[PATCH] drm/ttm: add minimum residency constraint for bo eviction

Jerome Glisse j.glisse at gmail.com
Wed Nov 28 15:24:30 PST 2012


On Wed, Nov 28, 2012 at 6:18 PM, Thomas Hellstrom <thomas at shipmail.org> wrote:
> On 11/28/2012 04:58 PM, j.glisse at gmail.com wrote:
>>
>> From: Jerome Glisse <jglisse at redhat.com>
>>
>> This patch add a minimum residency time configurable for each memory
>> pool (VRAM, GTT, ...). Intention is to avoid having a lot of memory
>> eviction from VRAM up to a point where the GPU pretty much spend all
>> it's time moving things in and out.
>
>
> This patch seems odd to me.
>
> It seems the net effect is to refuse evictions from VRAM and make buffers go
> somewhere else, and that makes things faster?
>
> Why don't they go there in the first place instead of trying to force them
> into VRAM,
> when VRAM is full?
>
> /Thomas

It's mostly a side effect of cs and validating with each cs, if boA is
in cs1 and not in cs2 and boB is in cs1 but not in cs2 than boA could
be evicted by cs2 and boB moved in, if next cs ie cs3 is like cs1 then
boA move back again and boB is evicted, then you get cs4 which
reference boB but not boA, boA get evicted and boB move in ... So ttm
just spend its time doing eviction but he doing so because it's ask by
the driver to do so.
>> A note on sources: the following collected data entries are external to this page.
Computed values

At the r2SCAN meta-GGA level, Y5Ge3C (space group P63/mcm, no. 193) shows a wavelength of the reflectance dip of 670 nm and a reflectivity at the bottom of the spectral dip of 40 %.
According to r2SCAN meta-GGA, YPdAuSn (space group F-43m) has a wavelength of the reflectance dip of 400 nm and a reflectivity at the bottom of the spectral dip of 32 %.
According to r2SCAN meta-GGA, In3Pd2RhLa3 (space group P-62m, no. 189) has a wavelength of the reflectance dip of 420 nm and a reflectivity at the bottom of the spectral dip of 43 %.
According to r2SCAN meta-GGA, AlCa2Ge2 (space group P4/mbm, no. 127) has a wavelength of the reflectance dip of 700 nm and a reflectivity at the bottom of the spectral dip of 43 %.
According to r2SCAN meta-GGA, Ga5PdBa2 (space group Cmcm, no. 63) has a wavelength of the reflectance dip of 440 nm and a reflectivity at the bottom of the spectral dip of 51 %.
At the r2SCAN meta-GGA level, Zn4Mg2Ba3 (space group C2/m, no. 12) shows a wavelength of the reflectance dip of 520 nm and a reflectivity at the bottom of the spectral dip of 47 %.
At the r2SCAN meta-GGA level, Ir7Ca4As6 (space group Im-3m, no. 229) shows a wavelength of the reflectance dip of 500 nm and a reflectivity at the bottom of the spectral dip of 41 %.
According to r2SCAN meta-GGA, RhNb2Ti (space group P4mm, no. 99) has a wavelength of the reflectance dip of 460 nm and a reflectivity at the bottom of the spectral dip of 52 %.
According to r2SCAN meta-GGA, AlAuLu (space group P-62m, no. 189) has a wavelength of the reflectance dip of 460 nm and a reflectivity at the bottom of the spectral dip of 47 %.
According to r2SCAN meta-GGA, Cu3Al (space group R-3m) has a wavelength of the reflectance dip of 470 nm and a reflectivity at the bottom of the spectral dip of 41 %.
At the r2SCAN meta-GGA level, In2MgLa (space group Fm-3m, no. 225) shows a wavelength of the reflectance dip of 480 nm and a reflectivity at the bottom of the spectral dip of 56 %.
According to r2SCAN meta-GGA, IrRhBaAs2 (space group I-4m2, no. 119) has a wavelength of the reflectance dip of 480 nm and a reflectivity at the bottom of the spectral dip of 36 %.
According to r2SCAN meta-GGA, SnIn7Sr2 (space group P-4m2, no. 115) has a wavelength of the reflectance dip of 610 nm and a reflectivity at the bottom of the spectral dip of 57 %.
At the r2SCAN meta-GGA level, Ir2Ti2Mg (space group P4/mbm, no. 127) shows a wavelength of the reflectance dip of 420 nm and a reflectivity at the bottom of the spectral dip of 48 %.
According to r2SCAN meta-GGA, Ga3Rh2Y (space group P6/mmm, no. 191) has a wavelength of the reflectance dip of 610 nm and a reflectivity at the bottom of the spectral dip of 40 %.
According to r2SCAN meta-GGA, Pt3PdBa4 (space group Pmm2, no. 25) has a wavelength of the reflectance dip of 430 nm and a reflectivity at the bottom of the spectral dip of 41 %.
At the r2SCAN meta-GGA level, MnVTiN (space group I4mm, no. 107) shows a wavelength of the reflectance dip of 490 nm and a reflectivity at the bottom of the spectral dip of 48 %.
According to r2SCAN meta-GGA, CuMgSi (space group C2/m, no. 12) has a wavelength of the reflectance dip of 520 nm and a reflectivity at the bottom of the spectral dip of 52 %.
At the r2SCAN meta-GGA level, ZnIrFeTa (space group F-43m, no. 216) shows a wavelength of the reflectance dip of 460 nm and a reflectivity at the bottom of the spectral dip of 45 %.
At the r2SCAN meta-GGA level, Co3Mn3Si2 (space group R3m, no. 160) shows a wavelength of the reflectance dip of 460 nm and a reflectivity at the bottom of the spectral dip of 45 %.
According to r2SCAN meta-GGA, IrZr4Si (space group P4/mcc, no. 124) has a wavelength of the reflectance dip of 450 nm and a reflectivity at the bottom of the spectral dip of 43 %.
At the r2SCAN meta-GGA level, GaRhV (space group P63/mmc, no. 194) shows a wavelength of the reflectance dip of 740 nm and a reflectivity at the bottom of the spectral dip of 59 %.
According to r2SCAN meta-GGA, GaCuMn (space group P63/mmc, no. 194) has a wavelength of the reflectance dip of 510 nm and a reflectivity at the bottom of the spectral dip of 50 %.
According to r2SCAN meta-GGA, Sn4Y5 (space group P63/mcm, no. 193) has a wavelength of the reflectance dip of 420 nm and a reflectivity at the bottom of the spectral dip of 40 %.
According to r2SCAN meta-GGA, CaMn2C2 (space group I4/mmm) has a wavelength of the reflectance dip of 410 nm and a reflectivity at the bottom of the spectral dip of 27 %.
According to r2SCAN meta-GGA, AgIrLa2C (space group P4/mmm, no. 123) has a wavelength of the reflectance dip of 560 nm and a reflectivity at the bottom of the spectral dip of 45 %.
At the r2SCAN meta-GGA level, Zr2CSe (space group R3m, no. 160) shows a wavelength of the reflectance dip of 460 nm and a reflectivity at the bottom of the spectral dip of 33 %.
According to r2SCAN meta-GGA, In16Co3Zr4 (space group P4/mmm, no. 123) has a wavelength of the reflectance dip of 560 nm and a reflectivity at the bottom of the spectral dip of 52 %.
According to r2SCAN meta-GGA, SnZn2 (space group Imm2, no. 44) has a wavelength of the reflectance dip of 580 nm and a reflectivity at the bottom of the spectral dip of 74 %.
At the r2SCAN meta-GGA level, ZnCuPtTi (space group F-43m, no. 216) shows a wavelength of the reflectance dip of 410 nm and a reflectivity at the bottom of the spectral dip of 35 %.
According to r2SCAN meta-GGA, BiAgPd2 (space group Fm-3m, no. 225) has a wavelength of the reflectance dip of 650 nm and a reflectivity at the bottom of the spectral dip of 38 %.
At the r2SCAN meta-GGA level, Ba3In4Ge4 (space group Immm) shows a wavelength of the reflectance dip of 570 nm and a reflectivity at the bottom of the spectral dip of 55 %.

Note that what is costly there is not the bo move
in itself but the page allocation.

I propose this patch to put a boundary on bo eviction frequency, i
thought it might help other driver, if you set the residency time to 0
you get the current behavior, if you don't you enforce a minimum
residency time which helps driver like radeon. Of course a proper fix
to the bo eviction for radeon has to be in radeon code and is mostly
an overhaul of how we validate bo.

But i still believe that this patch has value in itself by allowing
driver to put a boundary on buffer movement frequency.